Summary
Hummingbird and Fly visit Caterpillar, who gives them
tobacco.
Tayo and the woman make love. He dreams of the cattle.
They awake before dawn, and Tayo feels happy to be alive. After
feeding his horse and singing to the sunrise, he eats the breakfast
the woman serves him, watching her bundle together rocks and plants.
Tayo thanks her and leaves. He rides up into the mountains, where
the Laguna people have always hunted, thinking of the old stories.
Now only a small portion of the area belongs to the reservation.
White farmers graze their cattle on most of the mountains, and Tayo
rides through them. He is searching for Josiah's cattle, the cattle
of his dreams, following Betonie's directions. Betonie told him
to follow the stars to the woman and up the mountain to the cattle.
Tayo carries the bill of sale, so he can prove the cattle are his
as he drives them home to follow through with Josiah's plans.
Finally, Tayo reaches the white man Floyd Lee's enormous
metal and barbed wire fence and sees Josiah's cattle. After dark,
Tayo cuts through the fence, thinking about how hard it is for him
to believe that a white man would steal his cattle because he has
come to believe the lie that white people are better than Indians
and Mexicans. Tayo looks for the cattle for hours, until he sees
daybreak near and begins to lose hope and to lose faith in Betonie
and in the old ways. As he falls to the ground, a mountain lion
approaches him. Tayo sings to the mountain lion, who the hunter's
helper. The mountain lion stops and then goes on its way. Tayo pours
pollen into the mountain lion's tracks, and follows the direction
it came from. He stops to watch the sun rise, and when he turns
to get back on his horse, he sees Josiah's cattle. He directs them
easily toward the hole in the fence. Suddenly, Tayo notices two
men who patrol the land riding towards him. He tries to outrun them,
but his mare stumbles on the rocky terrain. Just before he hits
the ground, Tayo sees the last of the cattle exiting through the
hole in the fence; the patrol men have not noticed. They take Tayo
and plan to bring him back to their boss, when they notice the mountain
lion tracks. Preferring to bring home a mountain lion than an Indian,
the patrol men leave Tayo. Badly hurt, he rests for a day, worrying
about how the white men are destroying the animals and the earth.

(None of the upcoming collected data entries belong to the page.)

Relaxed structures from a DFT study of the gas-phase reaction Ru(C2H5)Cp(CO) + Si(OH)(OSiH3)3 → RuH(OSi(OSiH3)3)(C2H5)Cp(CO); second reactant: a molecular model of a lone silanol, surface modeled: silica

They can include metastable forms and fragments. Learned potentials proposed many of the starting structures.

The reactants' complex (8 C, 20 H, 5 O, 1 Ru and 4 Si atoms, singlet), relaxed in ωB97X-D3(BJ):
38
pbc="F F F"
Ru -1.042 -0.108 -1.775
C 0.827 0.547 -2.437
H 1.464 -0.27 -2.795
H 1.395 1.276 -1.849
C -0.111 1.112 -3.434
H -0.139 2.208 -3.497
H -0.084 0.661 -4.435
H -1.306 0.956 -3.134
C -0.545 -2.228 -1.39
H 0.473 -2.567 -1.202
C -1.457 -1.757 -0.398
H -1.26 -1.702 0.671
C -2.696 -1.422 -1.055
H -3.595 -1.05 -0.566
C -2.524 -1.642 -2.442
H -3.275 -1.471 -3.213
C -1.189 -2.137 -2.66
H -0.761 -2.427 -3.619
C -1.235 1.321 -0.605
O -1.38 2.16 0.173
O 1.519 -0.366 0.574
H 0.912 -0.207 -0.172
Si 1.113 0.186 2.048
O 1.264 1.792 2.19
Si 1.625 3.163 1.375
H 2.968 3.642 1.789
H 0.613 4.199 1.694
H 1.635 2.914 -0.09
O 2.122 -0.53 3.095
Si 3.13 -1.822 2.995
H 3.595 -2.137 4.368
H 4.301 -1.507 2.138
H 2.418 -3 2.435
O -0.424 -0.201 2.41
Si -1.774 0.467 3.059
H -2.049 -0.176 4.369
H -1.618 1.929 3.243
H -2.911 0.19 2.143
Relaxed surfaces of Sn2SeS (Pmc21)

Miller indices refer to the conventional cell with roughly a = 4.0 Å, b = 4.7 Å, c = 11.5 Å. A slab's termination, or an adsorbate's site, needn't be the most stable one. Unless it was free, the lattice is the bulk crystal's, which may come from another functional.

A (001) slab (2 S, 2 Se and 4 Sn atoms), relaxed in r2SCAN+rVV10 with the first 4 atoms held:
8
Lattice="4.0343 0 0 0 4.5378 0 0 0 22.941" pbc="T T F"
S 2.017 3.344 9.725
Sn 0 0.486 10.132
Sn 2.017 1.61 12.809
Se 0 3.464 13.082
Sn 2.017 2.932 7.165
Se 0 1.058 7.454
S 2.017 1.174 15.385
Sn 0 4.015 15.749

A (010) slab (6 S, 6 Se and 12 Sn atoms), relaxed in r2SCAN+rVV10:
24
Lattice="4.0343 0 0 0 11.3389 0 0 0 28.8651" pbc="T T F"
Sn 0 5.169 7.487
Se 0 2.706 8.586
S 2.017 6.029 8.965
Sn 2.017 8.686 9.205
Sn 2.017 3.009 10.432
S 2.017 0.436 10.893
Se 0 8.431 11.01
Sn 0 5.639 11.684
Sn 0 0.04 12.561
Se 0 2.754 13.252
S 2.017 6.124 13.327
Sn 2.017 8.706 13.788
Sn 2.017 3.036 15.077
S 2.017 0.454 15.538
Se 0 8.423 15.613
Sn 0 5.71 16.304
Sn 0 11.308 17.181
Se 0 2.761 17.855
S 2.017 6.105 17.972
Sn 2.017 8.679 18.433
Sn 2.017 3.016 19.66
S 2.017 0.36 19.9
Se 0 8.376 20.279
Sn 0 10.839 21.378

A (011) slab (6 S, 6 Se and 12 Sn atoms), relaxed in r2SCAN+rVV10 with the first 10 atoms held:
24
Lattice="4.0343 0 0 0 12.2132 0 0 0 26.8705" pbc="T T F"
Sn 2.017 7.213 11.305
Sn 0 10.117 11.353
Sn 2.017 1.46 12.187
S 2.017 4.967 12.651
S 2.017 11.118 12.762
Se 0 7.957 13.897
Se 0 1.895 14.01
Sn 0 5.214 14.361
Sn 2.017 8.899 15.517
Sn 0 11.803 15.566
Sn 0 8.197 7.683
Sn 2.017 0.439 8.009
S 2.017 3.074 8.387
S 2.017 9.447 8.75
Se 0 6.226 9.687
Se 0 0.269 9.841
Sn 0 3.339 10.049
Sn 2.017 3.407 16.554
S 2.017 6.588 16.84
S 2.017 0.669 16.939
Se 0 9.816 18.192
Se 0 3.668 18.365
Sn 0 6.465 18.548
Sn 2.017 11.363 19.133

The snow begins to fall. Tayo heads back home, relieved that the
snow will cover the mountain lion's tracks, as well as the cattle's,
and the hole in the fence.
As he walks, Tayo meets a hunter, singing a Laguna hunting song,
although he is not Laguna. They talk and walk together back to the
woman's house where the hunter and the woman perform the rituals
of respect for the deer he has shot. Soon, the snow stops, and Tayo
finds that his horse made her way back to the house without him.
The hunter also tells him that the woman has his cattle, which she
caught in an old Indian corral. Tayo is uncomfortable because he
thinks the hunter must be the woman's husband. He checks his cattle,
which she explains have been used in Texas roping tournaments, and
heads home, promising to come back for the cattle. When Tayo returns
with Robert and a cattle truck to get the cattle, they find the
house abandoned, but the cattle well cared for.

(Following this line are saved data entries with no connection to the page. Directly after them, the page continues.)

Relaxed structures: Mg8S6SeTe

The amount of Al in Mg8S6SeTe was varied, by putting it in place of one Mg atom (site 6 of 8) in cells of 32 and 16 atoms. In each cell the atoms and the lattice relaxed.

Al substituting for Mg (site 6 of 8) in Mg8S6SeTe (Cm), 6.25% Al, relaxed in PBEsol (VASP):
32
Lattice="-1.8128 -4.1181 6.8753 1.8142 -4.1078 -6.8687 11.8308 2.0489 6.8216" pbc="T T T"
Mg 1.97 -4.092 -6.564
Mg 3.662 -4.106 -1.484
S 9.58 -2.067 -1.122
Se 6.125 -4.123 -0.825
Mg 0.156 -4.136 0.297
S 2.576 -4.184 0.783
Mg 9.771 -2.06 1.37
Mg 6.316 -4.111 1.718
Mg 6.325 -0.005 1.724
Al 2.901 -6.16 1.983
Mg 2.987 -2.059 2.031
S 12.174 -2.074 2.04
S 8.704 -4.129 2.3
S 5.16 -6.169 2.601
S 5.349 -2.058 2.653
Mg -0.792 -6.179 3.201
Mg -0.804 -2.056 3.254
S 1.598 -6.174 3.932
S 1.524 -2.065 4.033
Mg 8.718 -4.12 4.779
Mg 8.783 -0.002 4.783
Mg 5.423 -6.179 5.084
Mg 5.489 -2.054 5.092
Mg 1.865 -4.123 5.395
Te 11.363 -4.13 5.481
Te 11.461 -0.008 5.48
S 7.82 -2.051 5.779
Se 4.328 -4.105 6.051
S 0.765 -4.043 7.667
Mg 7.993 -2.064 8.255
S 10.386 -2.06 8.92
S 6.905 -4.108 9.178

Al substituting for Mg (site 6 of 8) in Mg8S6SeTe (Cm), 12.5% Al, relaxed in PBEsol (VASP):
16
Lattice="0 4.2465 0 -1.719 0 6.733 11.6178 -2.1232 6.7928" pbc="T T T"
Mg 0.18 0 0.352
Al 2.83 2.123 1.849
Mg -0.742 2.123 3.15
S 1.619 2.123 3.905
Mg 5.364 2.123 4.988
Mg 1.864 0 5.277
S 7.687 2.123 5.714
Se 4.321 0 5.901
S 0.862 0 7.605
Mg 7.822 2.123 8.194
Mg 4.398 0 8.446
S 10.192 2.123 8.939
S 6.784 0 9.065
S 3.37 2.123 9.268
Mg 6.878 0 11.537
Te 9.524 0 12.302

A few months later, Grandma comments that Tayo is cured,
and he agrees. Auntie waits, mistrusting the cure. Every night,
Tayo dreams of the woman. During the days, he helps Robert in the
fields and on the ranch and checks on the cattle and the sheep.

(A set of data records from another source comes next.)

Relaxed structures: Sc2In2GaN5

In Sc2In2GaN5, every Ga atom was replaced by B or Al. Each began in the structure of Sc2In2GaN5, and the atoms and the lattice relaxed within its symmetry.

Sc2In2BN5 (R3m), unstable to distortion according to a learned potential, relaxed in r2SCAN (VASP):
{"group": "R3m", "cell": {"a": 3.137, "c": 37.918}, "sites": [["B", "3a", 0, 0, 0.6027], ["In", "3a", 0, 0, 0.2063], ["In", "3a", 0, 0, 0.8], ["N", "3a", 0, 0, 0.0969], ["N", "3a", 0, 0, 0.2942], ["N", "3a", 0, 0, 0.5034], ["N", "3a", 0, 0, 0.6953], ["N", "3a", 0, 0, 0.9111], ["Sc", "3a", 0, 0, 0.3964], ["Sc", "3a", 0, 0, 0.9937]]}

Sc2In2AlN5 (R3m), relaxed in r2SCAN (VASP):
{"group": "R3m", "cell": {"a": 3.175, "c": 38.86}, "sites": [["Al", "3a", 0, 0, 0.3984], ["In", "3a", 0, 0, 0.2007], ["In", "3a", 0, 0, 0.7966], ["N", "3a", 0, 0, 0.0931], ["N", "3a", 0, 0, 0.3023], ["N", "3a", 0, 0, 0.4985], ["N", "3a", 0, 0, 0.7028], ["N", "3a", 0, 0, 0.9027], ["Sc", "3a", 0, 0, 0.0028], ["Sc", "3a", 0, 0, 0.6021]]}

In the spring, he tells them he will go to the ranch to stay, so
he can look after the cattle and the new calves. As Tayo leaves,
Grandma tells him the old man Ku'oosh came by and told her Tayo
would soon go talk to him because he would have something to say
to him.
Alone at the ranch, Tayo realizes that his nightmares
after his return from the war were due to his incredible sense of
loss, but that in fact nothing had been lost because the mountains
and the people you love can never be lost. He goes out looking for
the cattle and meets the woman, who tells him she is camped by the
spring. He follows her up there, and they talk about her family;
she is a Monta-o and is called Ts'eh, although her real name, which
she does not tell him, is much longer.